- Assignment:
Print exactly those lines that run from the beginning of the data to the line bearing "Within r2SCAN meta-GGA, MoAl3", inclusive.

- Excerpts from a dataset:
*** Block opens ***

Calculated properties

Within r2SCAN meta-GGA, Sc4BiSbN (Cmcm) is found to have an incompressibility of 86 GPa.
Within r2SCAN+rVV10, Ba1 La2 S4 (Pnma) is found to have an incompressibility of 55 GPa.
Within r2SCAN meta-GGA, MoAl3 (C2/m) is found to have an incompressibility of 148 GPa.
C16H22O2 (P-1) was studied in r2SCAN+rVV10, where its incompressibility equals 11 GPa.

Calculated properties

Compound  Symmetry  Theory  Cell volume per atom [A^3/atom]  experiment
MgCdBe₂Te₄  No. 7  r2SCAN  28.0  -
CsPd₆S₂  No. 147  r2SCAN  22.0  -
Re3Al2Si4  C2/m  PBEsol  13.2  -
rhodium  No. 38  PBEsol  13.9  Rh (Fm-3m): volume = 13.75 Å³/atom (diffraction)
BC₉N₂  No. 8  r²SCAN+U+rVV10  9.1  -
Sr2Cu(AsO4)2  C2/m  r²SCAN+U  15.4  -
FrRbS  No. 189  rev-vdW-DF2  37.6  -
Al₂Si₂O₇  No. 15  r2SCAN  10.5  -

*** Block closes ***

- Result:
Calculated properties

Within r2SCAN meta-GGA, Sc4BiSbN (Cmcm) is found to have an incompressibility of 86 GPa.
Within r2SCAN+rVV10, Ba1 La2 S4 (Pnma) is found to have an incompressibility of 55 GPa.
Within r2SCAN meta-GGA, MoAl3 (C2/m) is found to have an incompressibility of 148 GPa.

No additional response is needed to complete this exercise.